Does your employee volunteer and giving program deliberately design opportunities for participants to become better leaders? If you’re not sure, there’s probably room to improve. Your program can and should be the program that managers offer to employees who are ready to level-up, learn more, and lead better. Your program can and should be the program that produces the greatest leaders at your company. So, what makes the best leaders? And how does employee volunteering fit?
The best leaders rally their teams around a shared vision.
According to a recent Gallup analysis, only four in 10 U.S. employees strongly agree that the mission or purpose of their company makes them feel their job is important. This means that most employees are at least a little unsure about how their work fits into the “big picture.” The best leaders connect the action of their team to the purpose of the company – and they do it over and over again.
Think about your company’s volunteer leaders – your Champions or Ambassadors. Do they understand the vision of the program? Do they know how it aligns with the purpose of the business? If not, they’re starting at a deficit. Provide a clear and aligned rally cry and bring in leaders, speakers, and teachers to demonstrate what it looks like to cast the vision.
A 2016 engagement survey by Gallup highlighted that 82% of workers felt their managers and leaders were “fundamentally uninspiring” – your volunteers can become the managers and leaders who change all that.
The best leaders develop other leaders.
Studies show that successful companies develop leaders through the initiative of other leaders. Studies also show that leaders often operate from a scarcity mindset, keeping them from focusing on others while they focus on their own career goals.
How do successful leaders learn to develop other leaders? While the argument can be made that great leaders are born, not made, even Barack Obama says great leaders did not start out that way. Volunteer leadership is a fertile ground to practice developing others.
Do your volunteer leaders understand that not all volunteers are the same? Do they know what to do when some people say they’ll show up and never do, when others act overly enthusiastic, and others participate on a regular basis but never stop complaining? Teach your volunteer leaders the stages of the volunteer journey, how to recognize where people are, and how to meet each participant at their highest level of contribution. Provide tools and templates that will allow them to practice and integrate this skill into their leadership style. And most importantly – show your leaders what it looks like to practice these skills during volunteer activities. As employees participate in volunteering and giving programs, volunteer leaders practice their skills by observing participants and guiding their growth.
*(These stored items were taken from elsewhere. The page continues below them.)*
hexagonal IrAg (P6̄m2) was studied in GGA-PBE, where its average volume per atom equals 15.9 Å^3/atom.
hexagonal YGa₂ (P6/mmm) was studied in GGA-PBEsol, where its average volume per atom equals 20.2 Å^3/atom. In experiments on YGa2 (P6/mmm), the volume is 21.10 Å³/atom (diffraction).
tetragonal Al₂AsSb (P4̄m2) was studied in PET-OMat-S (machine-learned potential), where its average volume per atom equals 26.8 Å^3/atom.
tetragonal AlBP₂ (P4̄m2) (pressure: 10 GPa) was studied in PBE+D3(BJ), where its average volume per atom equals 14.4 Å^3/atom.
Within GGA-PBEsol, δ′-NbN (ε_biax = -2% in the (0001) plane) is found to have an average volume per atom of 10.1 Å^3/atom. Experimentally, unstrained NbN (P63/mmc) has a volume of 10.55 Å³/atom (diffraction).
Within AM05, cubic Ba₇Sr (Fm3̄m) is found to have an average volume per atom of 50.9 Å^3/atom.
Within GGA-PBE, tetragonal InAlP₂ (P4̄m2) (uniaxial [100] strain of -3.6%) is found to have an average volume per atom of 23.0 Å^3/atom.
ZnSe was studied in r2SCAN meta-GGA, where its average volume per atom equals 22.8 Å^3/atom. Experiment gives it a volume of 22.55 Å³/atom (diffraction).
Within GGA-PBEsol, orthorhombic WTiCSi (Pmm2) is found to have an average volume per atom of 13.0 Å^3/atom.
Within GGA-PBE, hexagonal SrGe₂ (P6/mmm) is found to have an average volume per atom of 27.2 Å^3/atom. In experiments on SrGe2 (P-3m1), the volume is 25.11 Å³/atom (diffraction).
B2 ScAl was studied in GGA-PBE, where its average volume per atom equals 19.3 Å^3/atom.
Within MACE-MPA-0 (machine-learned potential), C15 SrAl₂ is found to have an average volume per atom of 23.6 Å^3/atom.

Calculated properties

pristine Mo(110), surface Mo atom (bonded to 10 Mo, and to F of the adsorbate; level with the adsorbate-free surface's top heavy atom; one of 4 alike) beside reacted F2 (split into 2 × F (on Mo)), adsorbed at an areal density of 0.89/nm²; r²SCAN on r²SCAN+rVV10 geometries (remark: other products may be lower); ground-state q_Bader(Mo): 0.20 e; final-state partial charge on Mo from Bader analysis, including the charge of the core hole: -0.22 e; max–min spread in initial-state Mo 3d5/2 chemical shifts among like atoms: 0.09 eV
First-principles data

Sc4GeSe3 [Cmmm]; r2SCAN; elastic stiffness constant C11: 152 GPa; elastic stiffness constant C12: 29.7 GPa; elastic stiffness constant C13: 68.7 GPa; elastic stiffness constant C22: 188 GPa; elastic stiffness constant C23: 30.7 GPa; elastic stiffness constant C33: 154 GPa
La2NiCuZn4 [Amm2]; r2SCAN; elastic stiffness constant C44: 23.7 GPa; elastic stiffness constant C55: 27.0 GPa; elastic stiffness constant C66: 59.0 GPa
DFT results

Within SCAN, MgLaAlO4 (Aem2) is found to have a calculated band gap of 3.12 eV. ordered Cs0.25K0.25Na0.5MgP (I4mm) was studied in WC, where its calculated minimum direct energy gap equals 1.285 eV.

First-principles data

When ordered Si0.5Ge0.5 in Cm, #8 is calculated with GFN1-xTB (tight binding), the atomic volume is 23 Å3/atom.
When lead titanium oxide in P63/mmc, #194 is calculated with optB88-vdW, the atomic volume is 13 Å3/atom. As measured, PbTiO3 (P4mm) has a volume of 12.63 Å³/atom (diffraction).
When CuCrHfSe4 (copper chromium hafnium selenide) in P2/m, #10 (+1% uniaxial strain along [001]) is calculated with PET-OMat-S (machine-learned potential), the atomic volume is 21 Å3/atom.
We ran LDA on ReMoWO9 (rhenium molybdenum tungsten oxide) in P3m1, #156 and found that its atomic volume is 13 Å3/atom.
We ran PBEsol on ordered Zr0.25Ti0.75Si0.75Ge0.25 in Pm, #6 and found that its atomic volume is 16 Å3/atom.
When smithsonite (ZnCO3) in R-3c (-2% biaxial strain in the (10-10) plane) is calculated with PBE, the atomic volume is 10 Å3/atom. Experiment gives unstrained ZnCO3 (R-3c) a volume of 9.39 Å³/atom (diffraction).
When ordered Hf0.5Zr0.5SiO4 in C2/m, #12 is calculated with PBEsol, the atomic volume is 13 Å3/atom.
We ran optB86b-vdW on Mg1 O1 S1 in R3m, #160 (+1.6% biaxial strain in the (0001) plane) and found that its atomic volume is 15 Å3/atom.
We ran vdW-DF on magnesium metavanadate in C2/m, #12 (at 2 GPa) and found that its atomic volume is 12 Å3/atom. In the lab, MgV2O6 (C2/m) at ambient pressure shows a volume of 11.28 Å³/atom (diffraction).
We ran PBE on C1 Si3 in P-3m1, #164 and found that its atomic volume is 15 Å3/atom.
We ran optB88-vdW on spinel CdSc2S4 and found that its atomic volume is 23 Å3/atom.
We ran LDA on alpha-cristobalite silicon dioxide in P41212, #92 and found that its atomic volume is 12 Å3/atom. Measurements on it find a volume of 14.11 Å³/atom (10 K, diffraction).
When Hf3SSe5 in P3m1 is calculated with PET-OMAD-S+D3(BJ) (machine-learned potential), the atomic volume is 22 Å3/atom.
When elemental tin in Pm-3m, #221 is calculated with rev-vdW-DF2, the atomic volume is 29 Å3/atom. Measurements on Sn (I41/amd) find a volume of 27.06 Å³/atom (298 K, diffraction).
When BC8 carbon is calculated with WC, the atomic volume is 6 Å3/atom. As measured, C (Fd-3m) has a volume of 5.67 Å³/atom (323 K, diffraction).
When Ge4 Si7 Sn1 in Cm, #8 (+0.75% uniaxial strain along [010]) is calculated with PBE, the atomic volume is 23 Å3/atom.
When ordered BaZr0.5Ti0.5O3 in Fm-3m, #225 (-0.5% uniaxial strain along [111]) is calculated with PBE, the atomic volume is 14 Å3/atom.
We ran MACE-MPA-0 (machine-learned potential) on ordered Hf0.5Ti0.5N in P-6m2, #187 and found that its atomic volume is 11 Å3/atom.
We ran PET-OMat-S (machine-learned potential) on ordered Ge0.25Si0.75 in P21/m, #11 (at 3 GPa) and found that its atomic volume is 20 Å3/atom.
When ZnCdGe2O6 in R3 is calculated with LDA, the atomic volume is 10 Å3/atom.
We ran PBEsol on Ba2ZrRuO6 (barium zirconium ruthenium oxide) in P4/mmm, #123 and found that its atomic volume is 14 Å3/atom.
When ordered GeSe0.75Te0.25 in Pm, #6 (-3.6% biaxial strain in the (001) plane) is calculated with rev-vdW-DF2, the atomic volume is 24 Å3/atom.
When C1 Ge4 Si5 in R3m, #160 is calculated with PBEsol, the atomic volume is 19 Å3/atom.
When TiIrO4 (titanium iridium oxide) in Pmmm, #47 (-1% uniaxial strain along [010]) is calculated with MACE-MPA-0 (machine-learned potential), the atomic volume is 11 Å3/atom.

PET-OMat-S (machine-learned potential) predicts that cubic Sr₄TeSe₃ (Pm3̄m, cubic) has a volume of 33.1 Å³ per atom.

PET-MAD-S 1.6 (machine-learned potential) gives orthorhombic TaV (Cmmm, orthorhombic) (superlattice with a 1 + 1 repeat) a volume of 16.0 Å³ per atom.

Computed values

Within PBE, trigonal PtNbSSe3 (P3m1) is found to have a density of states N(E) averaged over approximately E_F ± 0.2 eV of 0.475 states/eV per atom.

Within rev-vdW-DF2, monoclinic TaGaSe4 (P2/m) (under uniaxial strain of +3% in the [001] direction) is found to have a density of states N(E) averaged over approximately E_F ± 0.2 eV of 0.302 states/eV per atom, an E(ε) − E(0) of 5.008 meV per atom and a stress along the uniaxial loading direction (positive for tension) of 2.212 GPa.

hexagonal diiron silicide (P63/mmc) was studied in PBE, where its density of states N(E) averaged over approximately E_F ± 0.2 eV equals 0.921 states/eV per atom, its spin polarization near the Fermi level equals -36.91 % and its highest spin moment of any atom equals 2.349 μB.

Within r2SCAN, NiAs-type NiTe (P63/mmc) (+1% biaxial strain in the (0001) plane) is found to have a density of states N(E) averaged over approximately E_F ± 0.2 eV of 0.609 states/eV per atom, a mean carrier speed at the Fermi energy of 4.839 10⁵ m/s, an E(ε) − E(0) of 2.150 meV per atom and an avg. in-plane stress (+ = tension) of 1.889 GPa.

tetragonal tungsten triselenide (P4/nmm) was studied in PBEsol (remark: doubtful), where its density of states N(E) averaged over approximately E_F ± 0.2 eV equals 0.243 states/eV per atom.

rhombohedral Au3Na3Sb2 (R-3m) was studied in RPBE (remark: doubtful), where its density of states N(E) averaged over approximately E_F ± 0.2 eV equals 0.043 states/eV per atom.

orthorhombic AlNiTiCo (Pmmm) (at the lattice parameters of CoPtNiAl) was studied in PBEsol, where its density of states N(E) averaged over approximately E_F ± 0.2 eV equals 0.907 states/eV per atom, its mean carrier speed at the Fermi energy equals 2.909 10⁵ m/s, its highest spin moment of any atom equals 0.000 μB, its direction-averaged Drude plasma frequency equals 4.679 eV and its (ρλ)_avg over directions equals 8.005 10⁻¹⁶ Ω m².

Within PBEsol, monoclinic Pt3TiSi3Ge (Pm) (+2% strain along [010], no Poisson relaxation) is found to have a density of states N(E) averaged over approximately E_F ± 0.2 eV of 0.553 states/eV per atom, an E(ε) − E(0) of 3.707 meV per atom and a stress along the uniaxial loading direction (positive for tension) of 3.943 GPa.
* amorphous oxide with a metal composition of In:Ga:Zn = 4:2:3, nearest metal to an H on metal at an O vacancy holding one H (charge -1; with two electrons trapped on metals): r2SCAN ΔSCF (remark: not checked against measurements; a learned potential made the glass; without the cell's charged background, about 0.2 eV higher per unit of positive charge; most sites may ionize in a larger cell; most sites are probably less stable than at charge +1) avg. ΔBE(Zn 2p) (5 Zn sites, vs. mean Zn BE of the defect-free film) -0.14 eV, Zn 2p XPS binding-energy shift from the element's average in the defect-free film (lowest of 5 sites occupied by Zn) -0.34 eV, shift in Zn 2p core-electron binding energy (ΔCEBE) from the Zn average of the film without defects, maximum of 5 zinc sites 0.17 eV
* amorphous SiOCN with 11% H (modelled as Si40O40N18C10H14), reaction Si-N + NH3 → Si-NH2 + H-N of one molecule with one Si-N bond, lowest found in a search over such bonds: r2SCAN on r2SCAN+rVV10 geometries (remark: barely checked against measurements; the glass is a bond-switching model; probably about 0.2 eV too low, to judge by coupled cluster on molecules) relative TS energy ΔE_TS (w.r.t. the gas-phase reactant and guest-free glass) 0.60 eV
* gas-phase reaction [Zn(OiPr)2]2 → 2 Zn(OiPr)2: a collision-limit estimate on PBE0-D3(BJ) (remark: not checked against measurements) log₁₀ of the upper-bound high-pressure-limit rate coefficient in s⁻¹ at 200 °C 1.2, log₁₀ of the upper-bound high-pressure-limit rate coefficient in s⁻¹ at 300 °C 4.6, log₁₀ of the upper-bound high-pressure-limit rate coefficient in s⁻¹ at 400 °C 6.9
* diamond cubic Si in Fd-3m, Pt on Si's site next to interstitial Na, net spin 1 μB at charge +2 and 0 μB at charge +1: DFT-r2SCAN (remark: the spin is unsure; the pair isn't bound at some charges; one charge would lose its carrier to a band; the carrier changes its orbital on the way; from an extrapolated curve; such barriers missed their lab check, and real ones can be far lower) ΔE_b for hole capture, q = +1 (classical, from potential energy curves along the configuration coordinate) 0.10 eV
* free-standing SnO2 in the rutile structure (P42/mnm, (100) slab, thickness = 8 cation layers), bare: r2SCAN+rVV10 (remark: not checked against measurements; the k-mesh can miss a band edge) ionisation energy (mean of both faces) 8.41 eV, electron affinity referenced to the mean vacuum level of the two surfaces 6.42 eV, calculated band gap E_g (counting any surface states) 2.0 eV
* aqueous-phase [Al(HSO3)(OH)(H2O)4]+, octahedral, singlet, ligand bound by 1 O, protonated at O; ligand, in any protonation state: sulfite: ωB97M-V/SMD//B3LYP-D4 with no outer waters WBI between Al and the ligand's donor O 0.47, WBI(Al–OH) 0.51, lowest Al–OH2 Wiberg bond index 0.33, maximum Al–OH₂ Wiberg bond index 0.35
* an isolated pair of neutral Ni and Tl atoms, lowest electronic state found, classical scattering by the repulsive part of the potential, by centre-of-mass energy: scalar-relativistic ωB97M-V (remark: not checked against measurements) transport cross section at 100 eV 4.70 Å², transport cross section at 300 eV 2.99 Å², transport cross section at 1000 eV 1.68 Å², transport cross section at 3000 eV 0.935 Å²
* a-Si3N4 with 4.3 NH2/nm² and 4.3 NH/nm², reaction Mo(cht)(CO)3 → Mo(cht)(CO)2* + CO (Mo(cht)(CO)3 = tricarbonyl(cycloheptatriene)molybdenum) at a full inhibitor layer of butanal (bound by butanal → C4H8O*; 0.9 per nm²), 1.16 nm² cell: optB88-vdW//r2SCAN+rVV10 (remark: not checked against measurements; its edge-sharing tetrahedra may be unusually reactive; one patch of a glass that a learned potential made; the slab has a lower form) energy of the adsorbed products relative to the separated reactants -0.23 eV, reaction energy from the separated reactants to the separated products 0.07 eV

First-principles data

formula	space group	functional	result
Au₄Mg₂Sr₃	C2/m, no. 12	DFT-r2SCAN	Sr 4d partial density of states at the Fermi level per eV per Sr atom 0.60; Au 5d partial density of states at the Fermi level per eV per Au atom 0.044
Hf₂MgC	P6₃/mmc, no. 194	DFT-r2SCAN	Hf 5d partial density of states at the Fermi level per eV per Hf atom 0.76; C 2p partial density of states at the Fermi level per eV per C atom 0.11
MnFe₂Si	P4/mmm, no. 123	DFT-r2SCAN	Fe 3d partial density of states at the Fermi level per eV per Fe atom 0.32; Mn 3d partial density of states at the Fermi level per eV per Mn atom 0.38; Si 3p partial density of states at the Fermi level per eV per Si atom 0.094
Co₅Mn₂Ti	I4/mmm, no. 139	DFT-r2SCAN	Ti 3d partial density of states at the Fermi level per eV per Ti atom 0.54; Mn 3d partial density of states at the Fermi level per eV per Mn atom 0.29; Co 3d partial density of states at the Fermi level per eV per Co atom 0.58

Simulation summary

We ran r2SCAN+rVV10 on the etch step (*O)2SiF2 + HCl(g) + NH3(g) → (*O)SiClF2 + *OH + NH3(g) (HCl breaking the Si-O back bond, with NH3 as the proton's relay) on hydroxylated α-quartz SiO$_2$(0001) (9.7 geminal silanols/nm²) (periodic slab with a lateral area of 1.44 nm²) (remark: the saddle covers only a later part of the step) and found that its Si-Cl distance at the transition state (a bond that the reaction forms) is 2.10 Å, its N-H distance at the transition state (a bond that the reaction forms) is 1.02 Å, its O-H distance at the transition state (a bond that the reaction forms) is 1.05 Å, its chlorine–hydrogen separation in the transition state for the bond that breaks is 3.75 Å, its nitrogen–hydrogen separation in the transition state for the bond that breaks is 1.63 Å and its silicon–oxygen separation in the transition state for the bond that breaks is 2.09 Å.
When the etch step (*Si)(*SiH)SiF2 + HCl(g) → (*Si)SiClF2 + *SiH2 (HCl breaking the Si-Si chain bond; once the site has reacted with 1 HF) on Si(110), with one H on each top Si atom (1.25 nm² cell) is calculated with r2SCAN+rVV10, the Si-Cl distance at the transition state (a bond that the reaction forms) is 2.60 Å, the Si-H distance at the transition state (a bond that the reaction forms) is 1.76 Å, the chlorine–hydrogen separation in the transition state for the bond that breaks is 1.67 Å, the scissile Si–Si bond length in the transition-state geometry is 2.69 Å and the lower limit on the imaginary-mode frequency ν$_i$ at the saddle point is 679 cm⁻¹.
When the reaction Si-H* + PCl3 → Si-Cl* + PHCl2 on Si0.5Ge0.5(100)-(2×1), with one H on each dimer atom (1.22 nm² cell) is calculated with r2SCAN+rVV10 (remark: one random arrangement of the alloy; the saddle covers only part of the step), the Si–Cl separation at the saddle point for the bond that forms is 3.51 Å, the P–H separation at the saddle point for the bond that forms is 1.72 Å, the Si–H separation at the saddle point for the bond that breaks is 1.58 Å and the lower limit on the imaginary-mode wavenumber at the TS is 69 cm⁻¹.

Simulation summary

- amorphous InGaZnO4 with 6.9 OH per nm², reaction Hf(NMe2)4 → Hf(NMe2)3* + NMe2* (Hf(NMe2)4 = tetrakis(dimethylamido)hafnium), 1.16 nm² cell: rev-vdW-DF2//r2SCAN+rVV10 (remark: r2SCAN+rVV10 missed its lab check on barriers; crowded by its periodic images; one patch of a glass that a learned potential made; the saddle may be that of another motion; the slab has a lower form) ETS relative to the separated reactants -1.49 eV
Computed values

## InGaZnO4 in the amorphous phase, O atom (neighbours Ga at 1.89 Å (which has 4 O), Ga at 2.08 Å (5 O), In at 2.27 Å (6 O), In at 2.31 Å (4 O); 2.75 Å from the defect) at an O vacancy holding one H (charge 0; as H on metal; the missing O was bonded to 1 In, 1 Ga and 1 Zn; nearest metals Ga at 1.8 Å, Zn at 2.1 Å, In at 2.5 Å, Zn at 2.7 Å and Zn at 3.2 Å)
r2SCAN meta-GGA results
remark: not checked against measurements; a learned potential made the glass; it may ionize in a larger cell; this form is never the stable one in HSE06
isotropic ¹⁷O hyperfine coupling: -81.0 MHz
principal ¹⁷O hyperfine value (smallest in size): -72.0 MHz
principal ¹⁷O hyperfine value (middle in size): -72.0 MHz
principal ¹⁷O hyperfine value (largest in size): -99.0 MHz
orthorhombic Mg5In2 (Ibam, No. 72) | r2SCAN meta-GGA | r2SCAN electron-phonon resistivity at 300 K in the lowest-resistivity direction 14.02 micro-ohm cm | resistivity anisotropy ρ_max/ρ_min (r2SCAN) 1.19 | electrical resistivity due to phonon scattering at 77 K, calculated with Ziman's formula and the r2SCAN functional 2.80 micro-ohm cm | phonon-limited (1/ρ)(dρ/dT) at T = 300 K from r2SCAN 0.355 % per K | Drude relaxation time at 300 K (r2SCAN) 11.4 fs | r2SCAN plasma frequency 5.27 eV
PrCdPO (R-3m) | r2SCAN+rVV10 | mass density 6.30 g/cc | E_hull (compound itself excluded from the hull) -10 meV atom⁻¹
orthorhombic K2TbCl5 (Pnma, No. 62) | r2SCAN meta-GGA | V/N 26.9 A^3/atom
orthorhombic GeSe2 (Fdd2, No. 43) | Boltzmann equation in r2SCAN | coherence fraction κC/(κP + κC) at 300 K from r2SCAN BTE calculations 33.00 % | anisotropy factor κ_lat(max)/κ_lat(min) at T = 300 K from the BTE with the r2SCAN meta-GGA 2.27 | 300 K lattice thermal conductivity (LTC) in the lowest-κ direction from r2SCAN Boltzmann transport calculations 0.25 W/(m K) | mean phonon Γ/ω (r2SCAN, 300 K) 4.6 % | κl,avg at T = 300 K (r²SCAN) 0.42 W/(m K)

A “2019 Employee Engagement Report: The End of Loyalty” found that people who don’t feel supported in their professional development are three times more likely to be job hunting. Your volunteers can become the managers and leaders who change all that.
The best leaders grow, change, and improve.
Decades of research have found that leaders with a growth mindset take on challenges, take advantage of feedback, and adopt the most effective problem-solving strategies. Leaders who are fixed, unwilling to take feedback, and resistant to change are those whose stories are told as warnings. So how did the best leaders learn to adopt a mindset that seeks growth, change, and improvement?
The Transformative Approach centers the most profound benefit of volunteering: perspective transformation. If your employee volunteering and giving program is not designed to invite perspective transformation, it is not achieving its potential. Do your volunteer leaders know how to prepare participants for the volunteer activity with an introduction that gently challenges their assumptions? Do they know how to surprise volunteers with a new way to think about volunteering? The best way to become people who grow and change is by inviting growth and change through intentional practice. Volunteering is a well-positioned arena for this practice.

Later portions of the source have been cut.